By $K_v$ I mean the minimun amount of vertices to be removed from a connected graph such that it loses its connectivity
We define the Graph $G_n$ as a graph with $3^n$ vertices, where each vertex has an assigned string of $n$ digits 0, 1 or 2, and two vertices are connected if and only if they differ in exactly one bit
I want to prove that the Graph $G_n, n \ge 2$ is $2n$-connected, but I always get stuck
I tried to show that between any two vertices there are $2n$ disjoint paths that connect them, but I can't find an easy way of proving it.

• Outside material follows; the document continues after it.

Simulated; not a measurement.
{"material": "amorphous Al₀.₆Zr₀.₄O₁.₀₃N₀.₄₄ on GaN", "family": "amorphous insulators on GaN and silicon carbide", "design": {"channel": "GaN", "host": "Al", "guest": "Zr", "share": 0.4, "nitrogen": 0.3}, "what": "one cell of amorphous Al₀.₆Zr₀.₄O₁.₀₃N₀.₄₄", "formula": "Al29Zr19N21O50", "method": "Quenched from the melt with the learned potential PET-MAD, which also gave the vibrations, and relaxed with its cell in r²SCAN (our DFT code). The gap with vibrations is from one snapshot, so its difference from the gap at rest is noisy. A gap is at Γ. It passes over one filled level for every 20 anions, and up to as many empty ones that are spread over fewer than ten atoms. The optical permittivity is from r²SCAN in VASP.", "check_against_measurements": {"summary": "Barriers for holes were compared with 18 photoemission values from three groups, mostly of simple oxides on GaN. A change of insulator within one group's values was 0.63 eV off, against 1.03 eV for predicting no change, but among the metal oxides alone it was hardly better than predicting no change. Barriers for electrons failed the same check (1.6 eV off, no better than no change), and oxynitrides, the interface's own dipole and the other properties are unchecked.", "properties": {"barrier for holes": {"bar": "missed, with an error in a change of 0.63 eV, where 0.5 was allowed and predicting no change gives 1.03", "least_change_taken_as_resolved": "0.65 eV"}}, "failed": {"barrier for electrons": "an error in a change of 1.63 eV, against a bar of 0.50 and 1.60 for predicting no change"}}, "known_limit": "Against 12 measured cases on GaN and SiC, ten of this method's conduction edges were within about 0.8 eV, as often high as low. MgO's was about 3 eV too low, and that of an oxide of Al and Ti 1.5 eV too high. So a change in the barrier for electrons between insulators was no better than predicting none.", "caveats": ["By our own rule, a cell is partly crystallised if its cations' strongest Bragg peak is over half a perfect crystal's. Glassy ones have 0.15 to 0.4 of it, and some lie between.", "The hybrid's gaps of these glasses can miss those of real films by about 2 eV either way. Silica's is 9.9 eV against a measured 8.9 (Afanas'ev and Stesmans, 2000), and MgO's barriers on GaN are 2.3 eV for holes and 0.1 for electrons, against a measured 1.2 and 2.8 (Supardan and colleagues, 2019)."], "quench_ps": 14.1, "partly_crystallised": false, "density_g_cm3": 3.993, "optical_permittivity_zz": 4.135, "gap_ev": {"r2scan": 3.29, "hse06": 4.168, "dielectric_dependent_pbe0": 4.855, "dielectric_dependent_pbe0_with_vibrations": 4.859}, "cations": {"Al": {"anions_around": 4.138, "median_bond_angstrom": 1.823}, "Zr": {"anions_around": 5.895, "median_bond_angstrom": 2.151}}, "largest_force_left_ev_angstrom": 0.051, "structure_from_learned_potential": {"lattice_angstrom": [[11.446, 0.0, 0.0], [0.0, 11.446, 0.0], [0.0, 0.0, 11.446]], "sites_fractional": [["O", 0.0178, 0.772, 0.4327], ["Al", 0.0961, 0.3485, 0.0693], ["Zr", 0.6584, 0.3149, 0.6861], ["Al", 0.6944, 0.0674, 0.8353], ["Zr", 0.7746, 0.8269, 0.7416], ["O", 0.7275, 0.6832, 0.848], ["O", 0.3084, 0.8131, 0.4827], ["O", 0.7386, 0.926, 0.8988], ["O", 0.3267, 0.1946, 0.5343], ["Al", 0.9095, 0.1912, 0.7007], ["N", 0.6544, 0.4146, 0.8481], ["Al", 0.6022, 0.0669, 0.1058], ["O", 0.6283, 0.1315, 0.9645], ["N", 0.4037, 0.3661, 0.3353], ["Zr", 0.6078, 0.314, 0.9829], ["Al", 0.4676, 0.1586, 0.5925], ["O", 0.3882, 0.5401, 0.9773], ["Al", 0.0639, 0.553, 0.8937], ["N", 0.1415, 0.4097, 0.9209], ["Zr", 0.8531, 0.8676, 0.4397], ["N", 0.6967, 0.0215, 0.2218], ["N", 0.9182, 0.4156, 0.4165], ["N", 0.0333, 0.3, 0.6533], ["O", 0.5482, 0.9304, 0.0507], ["O", 0.8369, 0.6495, 0.517], ["N", 0.1017, 0.5963, 0.2829], ["Zr", 0.7246, 0.1589, 0.4047], ["O", 0.3156, 0.5829, 0.4414], ["Zr", 0.2558, 0.6785, 0.5999], ["N", 0.6709, 0.3111, 0.3141], ["O", 0.2689, 0.8291, 0.2513], ["O", 0.487, 0.7766, 0.8995], ["Al", 0.7373, 0.6884, 0.2022], ["O", 0.6601, 0.7855, 0.5964], ["O", 0.9131, 0.0428, 0.0785], ["O", 0.9288, 0.5801, 0.9797], ["N", 0.3902, 0.2704, 0.965], ["O", 0.1311, 0.9623, 0.1631], ["Al", 0.3522, 0.9454, 0.706], ["Zr", 0.0506, 0.9121, 0.7318], ["O", 0.9776, 0.5288, 0.7703], ["O", 0.355, 0.0224, 0.0802], ["Zr", 0.265, 0.2272, 0.3697], ["Al", 0.0537, 0.4983, 0.4039], ["Al", 0.9047, 0.7377, 0.9963], ["Zr", 0.0235, 0.099, 0.238], ["Al", 0.6085, 0.9365, 0.5807], ["Al", 0.9824, 0.7036, 0.5686], ["Zr", 0.8158, 0.3733, 0.2289], ["O", 0.6645, 0.9726, 0.7153], ["O", 0.3025, 0.5746, 0.727], ["O", 0.8497, 0.196, 0.5252], ["O", 0.1571, 0.6757, 0.9077], ["Al", 0.9626, 0.2594, 0.4389], ["O", 0.8306, 0.5658, 0.2118], ["N", 0.4554, 0.993, 0.5865], ["Al", 0.6371, 0.9146, 0.3256], ["Al", 0.3815, 0.9477, 0.454], ["O", 0.2092, 0.9809, 0.6559], ["O", 0.3119, 0.0395, 0.3572], ["N", 0.2314, 0.2073, 0.7664], ["N", 0.8032, 0.4439, 0.6527], ["Al", 0.8047, 0.4948, 0.4979], ["Al", 0.0061, 0.1034, 0.9684], ["O", 0.2991, 0.8224, 0.9856], ["Al", 0.3729, 0.1809, 0.8307], ["Al", 0.3014, 0.4059, 0.9762], ["N", 0.0938, 0.1679, 0.4062], ["N", 0.022, 0.741, 0.1127], ["O", 0.3958, 0.6038, 0.2159], ["O", 0.8885, 0.2121, 0.2945], ["Zr", 0.1601, 0.1527, 0.6169], ["O", 0.9999, 0.0673, 0.6658], ["Zr", 0.4919, 0.4811, 0.4599], ["O", 0.5165, 0.4169, 0.6058], ["Al", 0.4874, 0.5603, 0.0993], ["Al", 0.3657, 0.1771, 0.0923], ["N", 0.0855, 0.98, 0.8983], ["Zr", 0.3353, 0.6807, 0.865], ["Zr", 0.6433, 0.7965, 0.9809], ["O", 0.238, 0.4018, 0.1232], ["O", 0.3359, 0.7933, 0.7207], ["Al", 0.2777, 0.9889, 0.2125], ["O", 0.7545, 0.3306, 0.0716], ["Al", 0.9835, 0.5788, 0.1618], ["Al", 0.6724, 0.6848, 0.4731], ["O", 0.6687, 0.5272, 0.4386], ["Al", 0.8298, 0.9446, 0.163], ["N", 0.9038, 0.8467, 0.6244], ["Al", 0.105, 0.294, 0.8088], ["O", 0.4945, 0.2073, 0.7369], ["O", 0.4865, 0.8863, 0.35], ["N", 0.9366, 0.9412, 0.2945], ["O", 0.0565, 0.557, 0.551], ["Al", 0.5297, 0.3191, 0.2455], ["O", 0.1073, 0.7484, 0.6565], ["O", 0.9401, 0.8001, 0.8588], ["Zr", 0.3918, 0.7297, 0.346], ["O", 0.509, 0.1858, 0.16], ["O", 0.5162, 0.6682, 0.4539], ["O", 0.3916, 0.0155, 0.8419], ["N", 0.701, 0.9814, 0.4587], ["Zr", 0.129, 0.8475, 0.001], ["O", 0.6009, 0.2036, 0.5306], ["N", 0.7178, 0.771, 0.3396], ["Al", 0.4135, 0.9241, 0.9692], ["O", 0.9914, 0.4217, 0.149], ["O", 0.2575, 0.1715, 0.2012], ["Al", 0.9756, 0.4455, 0.6405], ["O", 0.6064, 0.6579, 0.11], ["O", 0.981, 0.2099, 0.8584], ["O", 0.5355, 0.4173, 0.1209], ["Zr", 0.2616, 0.4915, 0.2754], ["O", 0.1678, 0.3899, 0.3858], ["Zr", 0.0847, 0.8002, 0.2723], ["Zr", 0.7938, 0.5182, 0.8256], ["N", 0.7599, 0.1889, 0.7585], ["O", 0.0667, 0.1991, 0.08], ["N", 0.7902, 0.7973, 0.0946]]}, "structure_after_r2scan": {"lattice_angstrom": [[11.422, -0.067, 0.155], [-0.067, 11.375, -0.127], [0.155, -0.127, 11.556]], "sites_fractional": [["O", 0.0164, 0.7805, 0.4372], ["Al", 0.1004, 0.3509, 0.0716], ["Zr", 0.6607, 0.3148, 0.6829], ["Al", 0.694, 0.0634, 0.8322], ["Zr", 0.7492, 0.8209, 0.725], ["O", 0.7347, 0.6824, 0.8418], ["O", 0.3032, 0.8114, 0.4834], ["O", 0.745, 0.9212, 0.8838], ["O", 0.3209, 0.1999, 0.5336], ["Al", 0.9142, 0.1931, 0.7253], ["N", 0.6533, 0.4143, 0.8456], ["Al", 0.6015, 0.0651, 0.1054], ["O", 0.6328, 0.1277, 0.9648], ["N", 0.4022, 0.3643, 0.3339], ["Zr", 0.6124, 0.3117, 0.9791], ["Al", 0.4601, 0.165, 0.5908], ["O", 0.3936, 0.5397, 0.9736], ["Al", 0.0648, 0.5498, 0.8979], ["N", 0.1456, 0.4093, 0.9253], ["Zr", 0.8519, 0.8718, 0.4386], ["N", 0.6934, 0.0221, 0.2216], ["N", 0.918, 0.4189, 0.4135], ["N", 0.033, 0.2981, 0.665], ["O", 0.5516, 0.9284, 0.0445], ["O", 0.8335, 0.6554, 0.5188], ["N", 0.1074, 0.5989, 0.2927], ["Zr", 0.7191, 0.1616, 0.3972], ["O", 0.3166, 0.5797, 0.444], ["Zr", 0.2499, 0.6765, 0.6017], ["N", 0.6683, 0.3151, 0.3078], ["O", 0.2724, 0.8288, 0.2521], ["O", 0.4937, 0.7756, 0.8937], ["Al", 0.7375, 0.6897, 0.1981], ["O", 0.6435, 0.7895, 0.5845], ["O", 0.9175, 0.0409, 0.0807], ["O", 0.9201, 0.575, 0.9729], ["N", 0.3901, 0.2672, 0.9651], ["O", 0.1331, 0.9584, 0.1656], ["Al", 0.3467, 0.9455, 0.7054], ["Zr", 0.0462, 0.913, 0.7431], ["O", 0.9842, 0.5233, 0.7742], ["O", 0.359, 0.0188, 0.0795], ["Zr", 0.2626, 0.2261, 0.3709], ["Al", 0.0558, 0.4995, 0.4085], ["Al", 0.911, 0.7296, 0.0061], ["Zr", 0.0288, 0.1003, 0.2365], ["Al", 0.5993, 0.9455, 0.576], ["Al", 0.9787, 0.7101, 0.571], ["Zr", 0.8155, 0.3754, 0.2238], ["O", 0.6465, 0.9733, 0.7144], ["O", 0.2977, 0.5725, 0.7226], ["O", 0.8395, 0.2027, 0.5109], ["O", 0.1654, 0.6655, 0.9147], ["Al", 0.9555, 0.2612, 0.4277], ["O", 0.8317, 0.5687, 0.2143], ["N", 0.4463, 0.9985, 0.5838], ["Al", 0.6367, 0.914, 0.3262], ["Al", 0.3752, 0.9478, 0.4532], ["O", 0.2038, 0.9799, 0.6581], ["O", 0.3103, 0.0387, 0.3569], ["N", 0.2322, 0.207, 0.7649], ["N", 0.8076, 0.4453, 0.6549], ["Al", 0.8075, 0.4975, 0.5028], ["Al", 0.0118, 0.1044, 0.9737], ["O", 0.2989, 0.8225, 0.9756], ["Al", 0.372, 0.1792, 0.8305], ["Al", 0.3056, 0.4055, 0.9764], ["N", 0.0878, 0.1672, 0.4034], ["N", 0.0243, 0.733, 0.1217], ["O", 0.3942, 0.6035, 0.2124], ["O", 0.889, 0.2154, 0.2845], ["Zr", 0.1563, 0.1521, 0.6203], ["O", 0.9942, 0.0669, 0.677], ["Zr", 0.4943, 0.4766, 0.4612], ["O", 0.5188, 0.419, 0.6075], ["Al", 0.4878, 0.5598, 0.0956], ["Al", 0.3644, 0.175, 0.0912], ["N", 0.0988, 0.9882, 0.9018], ["Zr", 0.3392, 0.6773, 0.8613], ["Zr", 0.6493, 0.7943, 0.9772], ["O", 0.2422, 0.4011, 0.1238], ["O", 0.3349, 0.7922, 0.719], ["Al", 0.2805, 0.9865, 0.2117], ["O", 0.7576, 0.3383, 0.0654], ["Al", 0.99, 0.5806, 0.1799], ["Al", 0.6713, 0.6838, 0.465], ["O", 0.6718, 0.5243, 0.4462], ["Al", 0.8301, 0.9462, 0.1648], ["N", 0.8955, 0.8467, 0.6354], ["Al", 0.1084, 0.2956, 0.8136], ["O", 0.4917, 0.2112, 0.7337], ["O", 0.486, 0.8845, 0.3532], ["N", 0.9339, 0.9421, 0.2944], ["O", 0.0535, 0.5596, 0.5544], ["Al", 0.5287, 0.3204, 0.2394], ["O", 0.1018, 0.7521, 0.6595], ["O", 0.9779, 0.7972, 0.8868], ["Zr", 0.3888, 0.7266, 0.3471], ["O", 0.5073, 0.1848, 0.1574], ["O", 0.5186, 0.6618, 0.4387], ["O", 0.3917, 0.0147, 0.8396], ["N", 0.6996, 0.9846, 0.4573], ["Zr", 0.1259, 0.8457, 0.997], ["O", 0.5933, 0.2064, 0.524], ["N", 0.7208, 0.7727, 0.3366], ["Al", 0.4171, 0.9217, 0.9632], ["O", 0.9955, 0.4269, 0.1503], ["O", 0.2558, 0.1665, 0.2031], ["Al", 0.978, 0.4438, 0.6444], ["O", 0.6096, 0.6564, 0.1049], ["O", 0.9815, 0.2126, 0.8703], ["O", 0.5346, 0.4165, 0.1167], ["Zr", 0.2653, 0.4881, 0.2775], ["O", 0.1669, 0.3892, 0.3875], ["Zr", 0.0879, 0.8011, 0.2752], ["Zr", 0.7992, 0.5167, 0.8308], ["N", 0.7581, 0.1889, 0.758], ["O", 0.072, 0.201, 0.0831], ["N", 0.7915, 0.7996, 0.0922]]}, "run_times": ["r²SCAN and HSE06 on the channel's crystal in our DFT code (4 atoms): 11 s on 16 vCPUs (Intel Xeon).", "melt, quench and vibrations of the glass with PET-MAD, 6 runs (119 atoms): 1,091 to 1,161 s each on 4 vCPUs (Intel Xeon).", "r²SCAN relaxation of the glass in our DFT code, 6 runs (119 atoms): 146 to 546 s each on 16 vCPUs (Intel Xeon).", "levels of the glass in our DFT code, once with HSE06 and twice with dielectric-dependent PBE0, 6 runs (119 atoms): 312 to 539 s each on 16 vCPUs (Intel Xeon).", "melt and quench of the insulator on the channel with PET-MAD, 10 runs (300 atoms): 769 to 1,227 s each on 16 vCPUs (AMD EPYC, Intel Xeon).", "r²SCAN relaxation of the stack in our DFT code, 10 runs (390 atoms): 394 to 904 s each on 16 vCPUs (Intel Xeon)."]}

I also tried by induction, saying that $G_n$ is connected and then building $G_{n+1}$ with 3 copies of $G_n$, but I also can't seem to go anywhere
What else can I try?
Let the enemy erase $2n-1$ vertices and select two of the remaining vertices. Put a token on each of the selected vertices; our job is now to move the tokens along the graph until they meet. (This will prove that there was a path between the two selected vertices).

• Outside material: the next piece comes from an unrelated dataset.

0.4782], ["O", 0.6807, 0.9453, 0.8286], ["O", 0.7002, 0.591, 0.7155], ["O", 0.1042, 0.2866, 0.7257], ["O", 0.6259, 0.6174, 0.4325], ["O", 0.1171, 0.1375, 0.988], ["O", 0.3472, 0.7531, 0.6052], ["Hf", 0.8474, 0.9743, 0.7165], ["O", 0.0904, 0.4231, 0.8817], ["O", 0.1263, 0.6311, 0.4305], ["O", 0.0157, 0.3324, 0.8046], ["O", 0.5049, 0.4182, 0.4591], ["Al", 0.3352, 0.9217, 0.4826], ["O", 0.7881, 0.2453, 0.9127], ["Hf", 0.6488, 0.3147, 0.8745], ["O", 0.7767, 0.5253, 0.9395], ["Al", 0.547, 0.7837, 0.923], ["O", 0.3065, 0.1009, 0.8717], ["O", 0.775, 0.986, 0.9552], ["O", 0.4588, 0.9687, 0.7859], ["Al", 0.7492, 0.0904, 0.9135], ["O", 0.2423, 0.8534, 0.6714], ["O", 0.523, 0.8384, 0.6667], ["Hf", 0.8701, 0.5223, 0.701], ["Hf", 0.7558, 0.2623, 0.6883], ["O", 0.1963, 0.8796, 0.8461], ["O", 0.7318, 0.8665, 0.6235], ["O", 0.0506, 0.0775, 0.8302], ["Hf", 0.3719, 0.7223, 0.6631], ["O", 0.4764, 0.8249, 0.9677], ["O", 0.5351, 0.5977, 0.6514], ["O", 0.3427, 0.4496, 0.8459], ["O", 0.2878, 0.8067, 0.4524], ["Al", 0.8505, 0.9054, 0.4899], ["Hf", 0.953, 0.3369, 0.9115], ["Hf", 0.1367, 0.0427, 0.8865], ["O", 0.1248, 0.1196, 0.428], ["O", 0.8677, 0.3031, 0.5293], ["Al", 0.8808, 0.3628, 0.4822], ["O", 0.046, 0.5543, 0.72], ["Hf", 0.8777, 0.0026, 0.821], ["Hf", 0.3813, 0.5291, 0.902], ["O", 0.407, 0.751, 0.7291], ["O", 0.9713, 0.3364, 0.9702], ["O", 0.9309, 0.0719, 0.7627], ["O", 0.848, 0.3852, 0.6611]]}, "definitions": "The barrier for holes is the channel's valence edge less the insulator's, and that for electrons is the insulator's conduction edge less the channel's. By our own rule, the glass's valence edge passes over one filled level for every 20 anions, which in oxides usually puts it 0.2 to 0.7 eV under the highest, and with nitrogen can put it further. Its conduction edge passes over up to as many empty levels that are spread over fewer than ten atoms.", "run_times": ["r²SCAN and HSE06 on the channel's crystal in our DFT code (8 atoms): 26 s on 16 vCPUs (Intel Xeon).", "melt, quench and vibrations of the glass with PET-MAD, 6 runs (116 atoms): 1,861 to 2,797 s each on 4 vCPUs (AMD EPYC).", "r²SCAN relaxation of the glass in our DFT code, 6 runs (116 atoms): 190 to 754 s each on 16 vCPUs (AMD EPYC, Intel Xeon).", "levels of the glass in our DFT code, once with HSE06 and twice with dielectric-dependent PBE0, 6 runs (116 atoms): 586 to 992 s each on 16 vCPUs (AMD EPYC, Intel Xeon).", "melt and quench of the insulator on the channel with PET-MAD, 10 runs (220 atoms): 647 to 1,498 s each on 16 vCPUs (AMD EPYC, Intel Xeon).", "r²SCAN relaxation of the stack in our DFT code, 10 runs (220 atoms): 122 to 274 s each on 16 vCPUs (AMD EPYC, Intel Xeon)."]}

If the two tokens have no coordinate in common, show that it is possible to move one of them a single step such that they now have a coordinate in common.

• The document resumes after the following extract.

0.0371], ["Si", 0.1268, 0.879, 0.0435], ["Si", 0.3709, 0.626, 0.0377], ["Si", 0.63, 0.3872, 0.0413], ["Si", 0.8662, 0.1224, 0.0414], ["Si", 0.6221, 0.8688, 0.0381], ["Si", 0.8846, 0.6247, 0.0358], ["Si", 0.9657, 0.2541, 0.9982], ["Si", 0.2596, 0.9816, 0.001], ["Si", 0.9996, 0.7756, 0.0002], ["Si", 0.2759, 0.4874, 0.9931], ["Si", 0.4915, 0.2818, 0.0028], ["Si", 0.7701, 0.9717, 0.0012], ["Si", 0.472, 0.7729, 0.9982], ["Si", 0.7752, 0.4804, 0.9979], ["Nd", 0.8965, 0.2759, 0.8429], ["Nd", 0.9489, 0.5538, 0.5458], ["O", 0.4464, 0.439, 0.8786], ["O", 0.1456, 0.9632, 0.5162], ["O", 0.5306, 0.5323, 0.4354], ["O", 0.939, 0.6761, 0.8337], ["O", 0.3895, 0.3848, 0.9868], ["O", 0.357, 0.4359, 0.6515], ["O", 0.9736, 0.1781, 0.9582], ["O", 0.6448, 0.6476, 0.7844], ["O", 0.7166, 0.2005, 0.7983], ["Nd", 0.218, 0.4311, 0.8812], ["O", 0.2806, 0.6542, 0.8679], ["Nd", 0.6395, 0.8738, 0.9016], ["O", 0.8921, 0.8832, 0.9922], ["O", 0.5084, 0.7309, 0.9543], ["Nd", 0.6845, 0.8749, 0.6927], ["O", 0.8756, 0.8666, 0.4108], ["O", 0.0615, 0.7309, 0.5506], ["O", 0.8151, 0.6339, 0.5893], ["O", 0.6951, 0.8984, 0.8408], ["O", 0.2561, 0.3102, 0.7261], ["Nd", 0.4922, 0.7464, 0.4574], ["O", 0.3627, 0.6743, 0.7777], ["O", 0.0571, 0.608, 0.7504], ["Nd", 0.0489, 0.0394, 0.7547], ["O", 0.5139, 0.4292, 0.7971], ["Nd", 0.4094, 0.1637, 0.7343], ["Nd", 0.4104, 0.635, 0.6453], ["O", 0.9923, 0.2326, 0.7142], ["Nd", 0.9011, 0.1525, 0.6576], ["Nd", 0.3607, 0.8334, 0.7345], ["Nd", 0.5284, 0.5263, 0.931], ["O", 0.1185, 0.6213, 0.409], ["O", 0.8588, 0.7449, 0.6728], ["Nd", 0.6702, 0.0033, 0.7864], ["O", 0.2412, 0.0192, 0.7179], ["O", 0.1947, 0.4665, 0.818], ["Nd", 0.3989, 0.1161, 0.9252], ["Nd", 0.1682, 0.6797, 0.8095], ["O", 0.2494, 0.7735, 0.6743], ["O", 0.7283, 0.0058, 0.9572], ["O", 0.7772, 0.0622, 0.7059], ["O", 0.0306, 0.513, 0.6583], ["O", 0.7658, 0.3161, 0.6627], ["O", 0.3797, 0.9377, 0.8905], ["Nd", 0.1722, 0.3505, 0.6672], ["O", 0.7308, 0.5262, 0.9553], ["O", 0.8883, 0.2038, 0.5916], ["O", 0.5569, 0.3103, 0.716], ["O", 0.0679, 0.7648, 0.9586], ["Nd", 0.265, 0.9836, 0.4607], ["O", 0.3719, 0.3691, 0.4097], ["Nd", 0.7652, 0.2323, 0.544], ["O", 0.9752, 0.2279, 0.5144], ["Nd", 0.0515, 0.0972, 0.5666], ["Nd", 0.7423, 0.2049, 0.9261], ["O", 0.7566, 0.439, 0.531], ["O", 0.3856, 0.8629, 0.5022], ["O", 0.6007, 0.6449, 0.5033], ["Nd", 0.8654, 0.8399, 0.6044], ["O", 0.2712, 0.7835, 0.4353], ["O", 0.7263, 0.3469, 0.8765], ["O", 0.5299, 0.9596, 0.7356], ["Nd", 0.2518, 0.79, 0.917], ["O", 0.431, 0.6875, 0.5821], ["O", 0.4666, 0.956, 0.4323], ["O", 0.4288, 0.1176, 0.801], ["O", 0.2121, 0.2007, 0.4357], ["O", 0.6783, 0.9125, 0.6274], ["O", 0.4326, 0.1159, 0.6562], ["O", 0.886, 0.6526, 0.4954], ["O", 0.1284, 0.1859, 0.6296], ["O",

We can thus assume that the two tokens have at least one coordinate in common. Without loss of generality let's suppose they are both in layer $0$.
If fewer than $2(n-1)$ nodes have been erased in layer $0$, then we can (by induction) connect the two vertices in layer $0$ alone. But otherwise there can be at most one erased node in layers $1$ and $2$, so one of these layers is completely without erasures. Move each token up to that layer and then the rest is easy.
Specialized base cases will be needed for $n\le 2$; I will leave those to you.